In our Scripture reading, we were immediately told that "the life was manifested…that eternal life, which was with the Father, and was manifested unto us." (I John 1:2). The third chapter of I John will establish three reasons Christ was manifested to us:
- " To take away our sins (I John 3:5).
- " To destroy the works of the devil (I John 3:8).
- " To manifest / reveal who are the children of God and who are the children of the devil (I John 3:9-10) [Note: The child of God does not allow / tolerate the regular practice of sin. They reverence God's commandments. When sin happens, they confess / agree with God about it and strive towards Christ-like purity cp. I John 1:8-10; 2:1-6; 3:1-3]
Let's go back to the Gospel of John and explore what is meant by the statement, "the life was manifested…that eternal life, which was with the Father, and was manifested unto us." (I John 1:2).
"The Life" Manifested in John Chapter One:
The Creator was manifested to us (John 1:1-3,14). - Jesus ("The Word became flesh") was with the Father in the beginning and was equal with Him. See I Timothy 3:16 (KJV / NKJV); Colossians 1:14-19; 2:9). [Note: Zechariah 13:7. In this prophecy of Christ's death, Jehovah calls Christ "my fellow." That is to say that Christ is equal with Him - a peer. See Philippians 2:6].
Christ's life and light were manifested to us (John 1:4-5, 9-11). - Jesus' life was a light to this spiritually, morally dark world. His teaching and example gave the world a physical demonstration / manifestation of what God is like (John 14:9). This life / light was confusing and irritating to the world, causing people to resist and reject Jesus (John 3:19-20; 8:38-47; I John 4:4-6 cp. John 15:18-21; I John 3:1,11-13).

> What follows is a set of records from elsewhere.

Formula  Case  Functional  Remark  E_vac − E_VBM [eV]
tungsten ditelluride  2D sheet, ε_biax = +3% in plane  HSEsol  -  5.17
HfSeS  2D sheet  HSE06@PBE  -  6.12
chromium germanium telluride  2D sheet  DFT (LDA)  -  5.16
Si3H  2D sheet, ε_biax = -2% in plane  BLYP  -  4.40
ordered GeS0.5Se0.5  2D sheet, ε_biax = +4.8% in plane  HSE06@PBE  -  5.54
ordered InSe0.5S0.5  2D sheet  DFT-r2SCAN  doubtful  6.35
GaSnSbS4  2D sheet  WC  doubtful  5.19
CoBrCl  2D sheet, ε_biax = +1.5% in plane  DFT-r2SCAN  -  6.82
HfW2S3Se3  sheet, +0.5% biaxial strain in its plane  DFT-PBE  -  5.63
Sn2S3Se  sheet  DFT-r2SCAN  doubtful  6.77
ordered In0.5Ga0.5Te  2D sheet  HSEsol  doubtful  5.85
germanium selenide  2D sheet  DFT-PBEsol  -  4.28
antimony selenide  2D sheet  DFT-PBEsol  -  5.17
WMoS2Se2  2D sheet, uniaxially strained by +1.6% along a shortest lattice vector  DFT-r2SCAN  -  5.72
ordered AlSe0.5S0.5  2D sheet, ε_biax = +3% in plane  DFT (LDA)  -  5.94
ordered MoSe0.5S1.5  2D sheet, uniaxially strained by +1.6% along a shortest lattice vector  DFT-r2SCAN  -  5.94
lead(II) oxide  2D sheet, uniaxial strain ε_yy = +3%, y in-plane and ⊥ shortest lattice vector  rSCAN  -  4.82
Bi2O2ClBr  2D sheet  DFT-PBEsol  -  7.21
AsSbSTe2  2D sheet, ε_biax = -1.5% in plane  DFT-PBEsol  doubtful  5.66
Al3In2GaSe6Te3  sheet  DFT-PBEsol  doubtful  5.45
ordered MoS0.5Se1.5  2D sheet, uniaxially strained by +2% along a shortest lattice vector  RPBE  doubtful  5.25
GeSb2Se2Te2  2D sheet  DFT (LDA)  doubtful  5.84
Sn2SbPCl2  2D sheet, lattice fixed to that of Sn2AsPCl2  HSE06@PBE  doubtful  5.09
GaSe  sheet  DFT-PBEsol  -  5.88
Hg3AsSe4I  2D sheet, ε_biax = +2% in plane  DFT (LDA)  doubtful  5.85
BiSb3S6  2D sheet  PBE+D3  doubtful  5.43
ZrSnS4  2D sheet, uniaxial strain ε_yy = +2.4%, y in-plane and ⊥ shortest lattice vector  HSE06@PBE  -  7.17
HfPtS4  sheet  HSE03  -  6.38
BiSbTe3  sheet  HSE06@PBE  -  5.24
ordered In0.75Ga0.25S  2D sheet, ε_biax = +1% in plane  PBE+D3  doubtful  6.31
phosphorus  2D sheet  PBEsol+D3(BJ)  -  4.80
WSTe  2D sheet  DFT-PBEsol  doubtful  4.04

Christ's transforming power was manifested to us (John 1:12-13). By the power of God, others received Christ and were made to be partakers of the privileges of God's children. By His life we receive life. The life that He lived; the life that He sacrificed; the resurrected life that He now has forever are all for our benefit and God's glory. See John 6:63; 8:12,28-29; 10:9-18; 11:25-26; 14:6,18-23; Romans 4:25; 5:9-10; 8:34; Revelation 1:5-6,18.
The glory of God was manifested to us (John 1:14). "The Word became flesh and dwelt among us." This was predicted by Isaiah (Isaiah 40:5). The glory of God is more than just goodness and power. To behold the glory of God, we must behold who He is and what He does (Psalm 66:1-8; 72:18-19; 105:1-5; 111:1-10; 145:1-21). Christ's life demonstrates God's glory (John 10;24-38; 14:9-11; 15:22-25; Hebrews 1:1-3). It is the work of the gospel for us to reveal the glory of God through Jesus Christ (II Corinthians 3:18; 4:3-7).
God's grace and truth were manifested to us (John 1:14,16-17). Moses' law was the truth about holiness and sin, but the law was unable to provide mercy and grace. Every time the law was broken, death was the penalty - either your death or the death of a sacrificial animal. Christ bringing grace and truth means that along with the truth about God's holiness and righteous hatred of sin, He provides forgiveness and the ability to overcome sin's power by the power of a new life. See Psalm 85:9-13; John 1:12; 3:16-21 (cp. I John 3:1-10); 5:24-25; Romans 5:1-11; 6:23; 8:1-4; II Corinthians 5:14-15,17; Ephesians 2:8-10.
This has been given to us because Christ manifested himself to us, not as a lion to judge and rule the world, but as a lamb, a sacrificial lamb - to save us. See John 1:29 cp.3:17.